UK

‘Still significant ground to be covered’ in talks on university marking boycott

Talks between university employers and the University and College Union (UCU) will continue but there is “still significant ground to be covered” amid the ongoing marking boycott, both sides have said (Alamy/PA)
Talks between university employers and the University and College Union (UCU) will continue but there is “still significant ground to be covered” amid the ongoing marking boycott, both sides have said (Alamy/PA)

Talks between university employers and the University and College Union (UCU) will continue but there is “still significant ground to be covered” amid the ongoing marking boycott, both sides have said.

Members of the UCU at more than 140 universities across the UK have refused to mark exams or assessments since April 20 in a dispute over pay and working conditions.

The UCU and Universities and Colleges Employers Association (UCEA) held what were characterised as “urgent” talks on Friday, the first such meeting since the boycott began.

The two sides released a joint statement saying: “Today’s exploratory talks between UCEA, UCU and the other joint unions’ side secretary were constructive, although there is still significant ground to be covered.

“We have explored obstacles to resuming negotiations and bringing an end to the marking and assessment boycott, with both sides recognising the complexity of the issues.

“Both sides welcomed the positive tone of the discussion and have identified dates for further urgent talks.

“Further discussion will also take place with the joint HE (higher education) trade unions to consider the scope and remit of a review of sector finances.”

The UCEA previously said it is willing to support an independent exercise to establish the “factual position” on the sector’s finances, following differing views over what level of pay the universities can afford.

The union approached the UCEA seeking fresh talks earlier this month.

Ahead of the meeting, the UCU said the UCEA’s position not to offer improvements was “untenable” following the Government’s announcement on Thursday of salary increases for public sector workers of up to 7%.

The UCU says university staff have already rejected the pay award the UCEA “began imposing” in February, and it is demanding improved pay “to deal with the cost-of-living crisis”.

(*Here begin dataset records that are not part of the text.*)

{"compound": "elpasolite Cs₂KCuF₆", "system": "biaxially strained by -2.4% in the (111) plane, cell otherwise fixed", "method": "AK13", "calculated band gap [eV]": 1.89}
{"compound": "La₃In₂Ga", "space_group": "P3̄m1, No. 164", "system": "uniaxial [112̄0] strain of +0.75%", "method": "hybrid DFT (HSE06)", "volume [Å³ per atom]": 29.7}
{"compound": "Cs₃ClBr₂", "space_group": "Immm, No. 71", "method": "hybrid DFT (HSE06)", "lattice constant a [Å]": 5.118, "lattice constant b [Å]": 7.262, "lattice constant c [Å]": 15.38, "density [g/cm³]": 3.451, "mean distance to the nearest neighbour [Å]": 3.589, "mean distance from Cs to its 6 nearest neighbours [Å]": 3.626}
{"compound": "BaGe₂Te₃", "space_group": "P3̄m1, No. 164", "method": "PET-OMAD-S (machine-learned potential)", "bulk modulus [GPa]": 41}
{"compound": "GdCuOSe", "space_group": "P4/nmm, No. 129", "method": "hybrid DFT (HSE06)", "remark": "without LO-TO splitting", "highest zone-center phonon frequency [cm⁻¹]": 503}
{"compound": "Ca2CoNiN2", "space_group": "Pmmm", "method": "DFT (r2SCAN)", "density of states within about 0.4 eV of the Fermi level [states/eV per atom]": 0.544}
{"compound": "InGa₄P₄Sb", "space_group": "R3m, No. 160", "method": "DFT (r2SCAN)", "remark": "without LO-TO splitting", "highest zone-center phonon frequency [cm⁻¹]": 377}
{"compound": "MgSnO₃", "space_group": "Cmcm, No. 63", "method": "MACE-MPA-0+D3(BJ) (machine-learned potential)", "volume [Å³ per atom]": 10.9}
{"compound": "MgPb2I6", "space_group": "C2/m", "method": "HSE06+D3(BJ)", "calculated smallest direct gap [eV]": 3.244, "hole mass (harmonic mean over directions) [m_e]": 0.572, "shear modulus (Hill average) [GPa]": 8.10, "Young's modulus (Hill average) [GPa]": 21.09, "Poisson's ratio (Hill average)": 0.302}
{"compound": "In₄S₃", "space_group": "R3̄m, No. 166", "method": "DFT-LDA", "remark": "doubtful", "density of states within about 0.2 eV of the Fermi level [states/eV per atom]": 0.398}
{"compound": "CaMnSi₂O₆", "space_group": "R3̄, No. 148", "system": "uniaxial strain ∥ [112̄0]: -3%, transverse dimensions constant", "method": "hybrid DFT (HSE06)", "mean distance to the nearest neighbour [Å]": 1.701, "shortest distance from Ca to its first shell of neighbours [Å]": 2.311, "longest distance from Ca to its first shell of neighbours [Å]": 2.348}
{"compound": "La₃LuO₆", "space_group": "P3m1, No. 156", "system": "under 20 GPa pressure", "method": "CHGNet 0.3.0 (machine-learned potential)", "volume [Å³ per atom]": 13.7}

Simulation summary

With PBE, we obtain for rhombohedral potassium niobate a lowest Γ-point phonon frequency excluding acoustic modes (imaginary reported as negative) of 173.7 cm⁻¹, a direction-averaged optical dielectric constant of 5.122, a zero-frequency electronic refractive index (directional average) of 2.263 and an extraordinary minus ordinary refractive index of -0.124. In experiments on KNbO3 (Amm2), the electronic permittivity is 4.5 (single crystal, at 1060 nm, square of refractive index at 1.06 um), the refractive index is 2.21 (single crystal) and the size of the birefringence is 0.1478 (single crystal). With rSCAN, we obtain for SnSrAu₂O₄ (space group P3̄m1) (remark: doubtful) a N(E) within ~0.2 eV of E_F of 0.645 states/eV per atom. Calculations on Lu3InN4 (space group C2/m) (C2/m order with 46% unlike pairs) with PET-MAD-S 1.6 (machine-learned potential) yield a ΔH_f of -1.59 eV per atom. With MACE-MPA-0 (machine-learned potential), we obtain for ordered PbGe₀.₅Si₂.₅ (space group Cm) (remark: without LO-TO splitting) a highest phonon wavenumber at q = 0 (without LO–TO splitting) of 367 cm⁻¹. Calculations on Si₃CGe₂ (space group P3m1) ((0001)-plane biaxial strain: +2.25%, cell clamped out of plane) with PBEsol yield a theoretical VBM–CBM gap of 0.00 eV. Calculations on lutetium fluoride (LuF₃) (space group P3̄m1) (under uniaxial strain of -1.2% in the [0001] direction) with PBE yield a crystallographic density D_x of 7.043 g/cm^3 and a mean lateral strain ε_lat of 0.116 %. Experiment gives unstrained LuF3 (Pnma) a density of 8.29 g/cm³ (293 K). With r²SCAN+rVV10, we obtain for ZnCdPbO3 (space group P4mm) (at 1.5 GPa) a N(E) within ~0.4 eV of E_F of 0.042 states/eV per atom. Calculations on Co7Ni (space group Pmm2) (+1.5% biaxial strain in the (001) plane) with r²SCAN yield a cell volume per atom of 10.8 Å^3/atom.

trigonal Hf3ZrS8 [P-3m1], Ta at the Hf position (Ta(Hf)) (site 1 of 2), 1 in 9
functional: rVV10
substitution energy: 2.13 eV

AlB2-type ZrB2 [P6/mmm], (11-20) surface, 4.7 Å film
functional: PET-MAD-S 1.6 (machine-learned potential)
γ_surf: 3.35 J/m²

trigonal Zn2STe [P3m1]
functional: PBEsol
average volume per atom: 23.3 Å³ per atom

cubic Co4CuSi7 [P-43m]
functional: rev-vdW-DF2
remark: doubtful: it includes the strain energy of another functional's geometry
ΔH_f: -0.35 eV per atom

r²SCAN predicts that the 151Eu Mössbauer parameters of LiEu2RuO6 [No. 14] has an isomer shift (IS) at the Eu site relative to EuF3 of 0.3 mm/s.
r²SCAN gives the 151Eu Mössbauer parameters of Na2EuF6 [No. 38] an isomer shift (IS) at the Eu site relative to EuF3 of 8.0 mm/s.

Simulation summary

Tl2SeI4(101) (space group I4/mmm), 5.9 Å thick film by TASK -> ionisation energy 5.58 eV
lanthanum yttrium sulfide(001) (space group P21/m), 15.6 Å thick film by HSE06 hybrid DFT -> ionisation energy 6.39 eV
CsClF2(010) (space group Pnnm), 7.6 Å thick film by r2SCAN meta-GGA -> ionisation energy 7.30 eV
Fr2ThI6(10-10) (space group P-3m1), 14.5 Å thick film by GAM -> ionisation energy 5.44 eV
BiRhBr6 (space group C2), isolated sheet, 2L by TM -> ionisation energy 6.33 eV
NaAcPb2S4 (space group I4/mmm), (100) surface, 5.9 Å film by BEEF-vdW -> ionisation energy 4.68 eV
TiSn4S5Se5 (space group Cm), isolated sheet, 2L by HSE06+D3(BJ) (remark: doubtful) -> ionisation energy 6.44 eV
CoCl3 (space group C2/m), sheet, 3 layers by HSE06 hybrid DFT -> ionisation energy 8.29 eV
Cd6S2Se3Te (space group P31m), (10-10) surface, 19.3 Å film by rSCAN -> ionisation energy 5.99 eV
MgCd2O3(010) (space group Cc), 15.6 Å thick film by HSE06 hybrid DFT -> ionisation energy 6.42 eV
ZrTeS4, isolated sheet by DFT (PBEsol) -> ionisation energy 6.03 eV
scandium oxyiodide (space group C2/m), isolated sheet, 1-layer by vdW-DF3-opt2 -> ionisation energy 5.87 eV
baddeleyite (zirconia), (110) facet, 3.6 Å thick film by r2SCAN+D3(BJ)-ATM -> ionisation energy 6.65 eV
K2CaSn2S4(010) (space group C2/m), 6.0 Å thick film by vdW-DF -> ionisation energy 4.05 eV
Cu2ZrS3, Se substituting for S (next to 2 Cu and 2 Zr) in a sheet, 1 in 18 by HSE06 hybrid DFT -> ionisation energy 5.96 eV
TlCdBr3(010) (space group Pnma), 4.1 Å thick film by r2SCAN meta-GGA -> ionisation energy 7.05 eV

Calculated properties

PBE run on Pb2HfZrO6 (space group R3m), at 1.5 GPa finished: hole mass (harmonic mean over directions) = 0.879 m_e
rev-vdW-DF2 run on Sn₇ZnO₈ (space group Cm) finished: hole mass (harmonic mean over directions) = 2.419 m_e
LDA run on GaAlAs2 (space group Cm), -1% biaxial strain in the (001) plane finished: hole mass (harmonic mean over directions) = 0.179 m_e
r2SCAN run on Sr₂CaTi₂O₇ (space group I4mm) finished: hole mass (harmonic mean over directions) = 1.363 m_e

Zr4Ge3Sn [P3m1], under +2.4% of biaxial strain in the (0001) plane (on the ordered crystal's own axes) by DFT-PBEsol => lattice parameter a 3.654 Å, lattice constant c 15.15 Å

crystal  symmetry  case  theory  E_f [eV]
Sn2Si5Ge7  P1  neutral Ge on the Si site (site 1 of 5), 28-atom cell, from the pure elements  r²SCAN+rVV10  0.0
{"formula": "ReSTe", "sg": "P-1, No. 2", "xc": "PET-MAD-S 1.6+D3(BJ) (machine-learned potential)", "volume [Å3/atom]": 21.8, "measured": "ReSTe (F-43m): volume 21.11 Å³/atom (296 K, diffraction)"}
{"formula": "BaCdOS", "sg": "P63mc", "xc": "PBEsol", "volume [Å3/atom]": 23.3}
{"formula": "Ca2ZnCdAs2", "sg": "P2/m", "xc": "PBEsol", "volume [Å3/atom]": 23.7}
{"formula": "Br2GeI2Rb2", "sg": "I4/mmm, No. 139", "xc": "HSE06", "volume [Å3/atom]": 40.3}
{"formula": "Al2Ir3Mn", "sg": "P-3m1, No. 164", "xc": "PBEsol", "volume [Å3/atom]": 13.4}
{"formula": "ordered LaTa2Si0.5Ge1.5C", "sg": "I4mm, No. 107", "xc": "PBEsol", "volume [Å3/atom]": 17.7}
{"formula": "CaRhZn2", "sg": "Cmcm, No. 63", "xc": "PET-OMat-S (machine-learned potential)", "volume [Å3/atom]": 19.3}
{"formula": "Si5Ta2Zr4", "sg": "C2/m, No. 12", "xc": "HSE06", "volume [Å3/atom]": 19.5}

DFT results

tetragonal WCo2Cu (No. 139) / PBEsol / elastic Debye temperature 442.9 K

But UCEA chief executive Raj Jethwa said the public sector pay awards are “irrelevant” because it does not mean the higher education (HE) sector “can suddenly afford more”, and that the pay award is “comparable to settlements in the wider economy” and public sector.

The UCEA said in June that 2.6% of students – roughly 13,000 of the 500,000 students due to graduate this year – would be affected by the boycott, and the “vast majority of staff” are working hard to mitigate its impact.